O'Donnell: Russian Roulette – the Kremlin’s Game in Ukraine

By Francis Martin O’Donnell, published in Metropole magazine, Vienna, courtesy to EWB

Russian Roulette – the Kremlin’s Game in Ukraine

 
Ukraine

© Andrii Podilnyk
 

With renewed discussions on the Minsk Accords scheduled for 17 February, a look at the unintended “accomplishments” of Putin’s aggression

 
 

Back in the 1990s, debates were impassioned on the so-called “right to intervention”, loudly advocated by Bernard Kouchner during the Yugoslav conflicts and Rwandan genocide. Such a “right” was roundly critiqued by sovereigntists, and in due course, turned around into the notion of a “right to protection” of those at-risk. This in turn morphed into the “responsibility to protect” (R2P) to be taken on by the international community to prevent genocide, war crimes, crimes against humanity, and ethnic cleansing.  Endorsed by all member states of the UN at the World Summit of 2005, R2P established, in part, that If any state is “manifestly failing” in its protection responsibilities, then states should take collective action to protect the population.

A major problem with the Russian “intervention” in Ukraine in 2014, was that it was unilateral. Its initial “plausible deniability” long since evaporated, it also caused immense harm on multiple levels, leaving 14,000 dead.  Rather than a victim, Russia was the aggressor, hiding behind a veneer of alleged grievances that it never took up multilaterally, neither in the UN, the Council of Europe, nor the relevant OSCE.  Its actions then and since have violated core norms of international law, including the UN Charter, of which it was a founding signatory, as well as being a permanent Security Council veto-holder, and the Budapest Memorandum of 1994,  for which guarantees Ukraine yielded its nuclear arsenal. Not that some of Russia’s tangential grievances were not without cause, in particular NATO’s bombing of Belgrade in 1999, not sanctioned by the UN and thus perceived by some as illegal.
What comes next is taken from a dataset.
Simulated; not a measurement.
{"formula": "LaOs4B4", "space_group": "P4_2/n", "property": "surface energy and work function", "of": {"face": "(1 1 0)", "terminations": ["La, with B at 0.63 Å beneath it as cut", "B, with Os at 0.72 Å beneath it as cut"]}, "method": {"name": "r²SCAN on a slab", "program": "dft", "known_error": "In our r²SCAN tests, work functions were 0.2 eV too low on average and up to 0.7 (37 faces of 16 crystals), and five elements' mean surface energies within 21% of measurement; compounds' are untested."}, "notes": ["The surface stress is rough: in our test on one face of a metal, it went from 0.8 to 1.9 N/m with the mesh and the thickness.", "The cut breaks 18.6 La–B (2.94 to 3.09 Å), 18.6 La–Os (3.23 to 3.24 Å), 9.3 Os–B (2.16 Å), 4.6 B–B (1.79 Å) and 4.6 Os–Os (2.95 Å) bonds per nm², besides 9.3 La–B (3.47 Å) contacts, for the two new faces together.", "The slab's two sides differ, so its energy and stress are their means, and any pair of numbers is in the order of the terminations.", "The slab is bare and stoichiometric. A learned potential (PET-OMat) chose its cut and starting positions, from which r²SCAN relaxed it, with its middle held. A reconstruction may have been missed, and no other thickness was tried.", "The values leave out spin–orbit coupling."], "values": {"mean_surface_energy_J_per_m2": 2.26, "work_function_eV": [2.0, 5.24], "mean_tensile_surface_stress_averaged_over_directions_N_per_m": -0.4, "outer_atoms_move_out_from_slab_middle_A": [{"La": -0.2}, {"B": -0.4}]}, "structure": {"origin_choice": 2, "cell": {"a": 7.642, "c": 3.983}, "sites": [["La", "2a", 0.25, 0.25, 0.25], ["Os", "8g", 0.105, 0.6443, 0.1411], ["B", "8g", 0.031, 0.9143, 0.1416]], "relaxed_in": "r²SCAN", "starting_structure": "a calculated one from the Materials Project", "slab": {"atoms": 36, "thickness_A": 10.8, "surface_cell": {"a": 3.98, "b": 10.81, "gamma": 90.0}}}, "ground_state": {"method": "r²SCAN", "program": "dft", "energy_above_hull_meV_per_atom": 0, "magnetic_order": "none"}, "notes_on_the_results": {"notes": ["Another cut of this face gives 2.19 J/m²."]}, "run_times": {"this_property": ["The learned potential PET-OMat, first guess at the structure, which DFT may not use (18 atoms): 8 s on 4 vCPUs (Intel Xeon).", "The learned potential PET-OMat, screening and relaxations of candidate slabs, 3 runs (at most 112 atoms): from 86 s (1 face) to 7.7 min (13 faces) on 16 vCPUs (AMD EPYC), summing to 11 min.", "r²SCAN relaxation in a fixed cell, 5 runs (cell with vacuum): from 46 s (54 atoms, 25 k-points, 7 steps) to 1.9 min (72 atoms, 25 k-points, 8 steps) on 16 vCPUs, summing to 6.5 min.", "r²SCAN single point, 10 runs: from 21 s (18 atoms, 1,088 k-points) to 2.4 min (72 atoms, 56 k-points, cell with vacuum) on 16 vCPUs (AMD EPYC), summing to 9.7 min.", "Together these used 7.2 vCPU-hours.", "These runs were for 5 cuts of its faces together."]}}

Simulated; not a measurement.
{"formula": "Lu2Ru2O7", "space_group": "Fd-3m", "property": "a calculation that gave no result", "of": {"calculation": "the electrons' response", "settings": {"functional": "hse06"}}, "method": {"name": "the electrons' response in HSE06, for the crystal as relaxed in r²SCAN", "program": "dft"}, "notes": ["The remaining notes are on the crystal's structure and ground state.", "r²SCAN can choose the wrong magnetic order, or give one to a crystal that really has none."], "caution": "The crystal's structure or ground state is in some doubt; see the notes after the results.", "structure": {"origin_choice": 2, "cell": {"a": 10.051}, "sites": [["Lu", "16c", 0, 0, 0], ["Ru", "16d", 0.5, 0.5, 0.5], ["O", "8a", 0.125, 0.125, 0.125], ["O", "48f", 0.4111, 0.125, 0.125]], "relaxed_in": "r²SCAN", "starting_structure": "a calculated one from the Materials Project"}, "ground_state": {"method": "r²SCAN", "program": "dft", "energy_above_hull_meV_per_atom": 0, "magnetic_order": "antiferromagnetic", "kind_of_order_is_decided_in_this_method": false}, "notes_on_the_results": {"notes": ["It was stopped before it finished.", "The remaining notes are on the crystal's structure and ground state.", "The magnetic order is undecided, since the states that were compared may fill their orbitals differently.", "In its magnetic order, a distortion shifts atoms by up to 0.02 Å, which is averaged out in the structure that is given.", "Without a U, the gap in r²SCAN of a compound with moments on an open d shell can be several times too narrow.", "The ground state leaves out spin–orbit coupling, which is strong on Ru, and can change or remove the moments, and with them the order and any gap."]}, "run_times": {"this_calculation": ["HSE06 single point (44 atoms, 3×3×3 k-mesh, spin-polarised): 23 min on 16 vCPUs (AMD EPYC).", "HSE06 DFPT permittivity and Born charges with their ground state, unfinished (44 atoms, 3×3×3 k-mesh, spin-polarised): 10 h on 32 vCPUs (AMD EPYC).", "Together these used 326 vCPU-hours."]}}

Other grievances are harder to defend: The canard of NATO expansion ignores its voluntary nature and the fact that those neutral countries on Russia’s periphery – Georgia and Ukraine in particular – have had their sovereignty repeatedly violated. Even Moldova which has no common border with it: the languishing Russian troops that I came across in Moldova’s occupied Transnistria over a decade ago were still sporting Soviet uniforms and insignia, serving to fragment its territorial integrity just as in Georgia and subsequently in Ukraine.

The EU is not NATO

Today, Ukraine had been neutral for the better part of thirty years, and its EU accession aspirations have never posed a strategic threat to Russia. As I and others had pointed out in Belgrade and Kyiv, drawing on the examples of Austria, Finland, Ireland and Sweden, you don’t have to be a member of NATO to join the EU. Lately, NATO’s Secretary-General Jens Stoltenberg has again reiterated that NATO has never obliged any country to join, and has expressed strong support and respect for Serbia’s desire to remain neutral and not join the alliance. As for NATO’s Partnership-for-Peace (PfP), even Russia joined in 1994.
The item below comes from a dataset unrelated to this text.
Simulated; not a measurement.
{"formula": "LaIClF", "space_group": "R3m", "property": "band gap", "method": {"name": "HSE06, without phonons or spin–orbit coupling, but for the values that name the coupling", "program": "dft"}, "notes": ["The change that spin–orbit coupling makes to the gap is from HSE06 made self-consistent with it.", "Coordinates of k are in the reciprocal axes of the conventional cell."], "values": {"band_gap_eV": 4.12, "gap_type": "indirect", "valence_top_at": "Γ", "conduction_bottom_at": "zone-boundary point k = (0, 0, 1.5)", "least_direct_gap_eV": 4.16, "least_direct_gap_at": "zone-boundary point k = (0, 0, 1.5)", "band_gap_with_spin_orbit_eV": 3.76, "least_direct_gap_with_spin_orbit_eV": 3.8}, "structure": {"cell": {"a": 4.226, "c": 21.346}, "sites": [["La", "3a", 0, 0, 0], ["I", "3a", 0, 0, 0.4396], ["Cl", "3a", 0, 0, 0.2533], ["F", "3a", 0, 0, 0.6661]], "relaxed_in": "r²SCAN+rVV10", "starting_structure": "a calculated one from the Alexandria database"}, "ground_state": {"method": "r²SCAN+rVV10", "program": "dft", "energy_above_hull_meV_per_atom": 23, "band_gap_eV": 3.32, "band_gap_with_spin_orbit_eV": 2.98, "magnetic_order": "none"}, "notes_on_the_results": {"on_the_method": {"known_error": "In our tests on ten ionic halides to which it gave 4 to 6 eV, HSE06 was 1.1 to 2.6 eV narrower than the measured band gap."}}, "run_times": {"this_property": ["HSE06 single point with band energies, 2 runs (4 atoms): 12 s (49 k-points, bands at 3 k-points) and 14 s (32 k-points, bands at 1 k-point) on 16 vCPUs (Intel Xeon).", "HSE06+SOC single point with band energies (4 atoms, 32 k-points, bands at 1 k-point): 43 s on 16 vCPUs (Intel Xeon).", "Together these used 18 vCPU-minutes."]}}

Few could have foreseen then that Russia would attack, invade and annex a part of Ukraine twenty years later.  Since 2014, Russia has paid a heavy price, including a degree of international isolation.  And each year, Vladimir Putin’s touted ‘reforms’ resemble Matryoshka dolls: more of the same old lace and lacquer, just smaller and smaller.  But for some of his close associates, the writing is on the wall, and the Emperor has no clothes.  In their appeals against a new invasion, his regime was described on 30 January by over 2,000 of Russia’s top intellectuals, and the hardline warrior, Col. Gen. Leonid Ivashov, chairman of the All-Russian Officers’ Assembly, as a criminal enterprise.

Yet, Putin has laid out repeatedly – since at least 2008 and again in a lengthy essay last year – his vision of neo-imperial domination of the former Soviet space, denying the right of true sovereignty to its various nations.  Ukraine he describes as an “artificial state”, and all the other non-Russian FSU countries as “failed states”.  His latest demands stipulate that not only should Ukraine not join NATO (with has  had widespread popular support since the Russian invasion), but that NATO itself should withdraw from all former East Bloc countries, in the interests of “indivisibility of security” – which ramps up the adversarial rhetoric, and is generally unhelpful, even as a bargaining chip.
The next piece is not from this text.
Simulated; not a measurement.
{"formula": "Ta6CoAs2", "space_group": "P-62m", "property": "plasma frequency and Fermi velocity", "method": {"name": "r²SCAN", "program": "The DFT code and BoltzTraP2 26.3.1", "known_error": "In our tests on 28 metals, its plasma frequencies missed the measured ones by 13% in the median and were mostly too high, most of all in the magnets Fe and FeSn, at 1.7 and 2.6 times the measured."}, "notes": ["BoltzTraP2 interpolated the bands from 294 irreducible k-points. The sums over the Fermi surface are at 300 K, without spin–orbit coupling. The plasma frequency is Drude's, unscreened. All electrons are taken to have one mean free path λ, which isn't calculated. Correlations that make electrons heavier are left out.", "The remaining notes are on the crystal's structure and ground state.", "r²SCAN puts the magnetic metals Cr, Fe and Co too low in energy beside many of their compounds, so one that has been made can seem unstable, most of all where that element is among its competing phases."], "values": {"plasma_frequency_eV": 3.33, "rms_fermi_velocity_1e5_m_per_s": 2.93, "resistivity_times_mean_free_path_1e-16_ohm_m2": 14.1, "lowest_plasma_frequency_eV": 3.11, "highest_plasma_frequency_eV": 3.74, "resistivity_times_mean_free_path_along_best_axis_1e-16_ohm_m2": 10.7, "resistivity_times_mean_free_path_along_worst_axis_1e-16_ohm_m2": 16.8}, "structure": {"cell": {"a": 7.01, "c": 3.454}, "sites": [["Ta", "3f", 0.4081, 0, 0], ["Ta", "3g", 0.753, 0, 0.5], ["Co", "1a", 0, 0, 0], ["As", "2d", "1/3", "2/3", 0.5]], "relaxed_in": "r²SCAN", "starting_structure": "a calculated one from the Alexandria database"}, "ground_state": {"method": "r²SCAN", "program": "dft", "energy_above_hull_meV_per_atom": 98, "magnetic_order": "none"}, "notes_on_the_results": {"notes": ["The plasma frequency is 3.11 eV in the ab plane and 3.74 along c, with a root mean square of 3.33. On their own k-mesh, these sums have 0.81 states per eV and atom at the Fermi level.", "The resistivity times λ is 16.8 × 10⁻¹⁶ Ω m² in the ab plane and 10.7 along c, with a harmonic mean of 14.1."]}, "run_times": {"this_property": ["r²SCAN single point with band energies, 2 runs (9 atoms, 432 k-points): 27 s (bands at 64 k-points) and 35 s (bands at 140 k-points) on 4 vCPUs (AMD EPYC).", "r²SCAN single point with band energies, 3 runs (9 atoms, 432 k-points): from 10 s (bands at 294 k-points) to 17 s (bands at 320 k-points) on 16 vCPUs, summing to 42 s.", "BoltzTraP2, band interpolation and Boltzmann transport, 3 runs (9 atoms, 7 bands): from 3 s (64 irreducible k-points) to 4 s (294 irreducible k-points) on 4 vCPUs (AMD EPYC), summing to 10 s.", "Together these used 16 vCPU-minutes."]}}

Putin’s distortion of Russian greatness into aggressive bullying of his neighbors has continuously backfired. His foreign policy, pursued doggedly by the clever Sergei Lavrov, has floundered repeatedly, undermining what should, one would think, be the strategic objectives of Russian society: larger freedoms and guaranteed human rights, energized civil society, greater peace and prosperity, rising living standards, and progressively greater integration and resilience of a diversifying economy into global partnerships. If Russia now claims, as a result of the recent flurry of shuttle diplomacy, that it is at the table again as an equal partner, this is a Potemkin achievement, unworthy of its legacy, resulting merely from brinksmanship and threat. Western references to appeasement are not without parallel to Chamberlain in 1938 and the Anschluss, and embarrassing comparisons for the Kremlin.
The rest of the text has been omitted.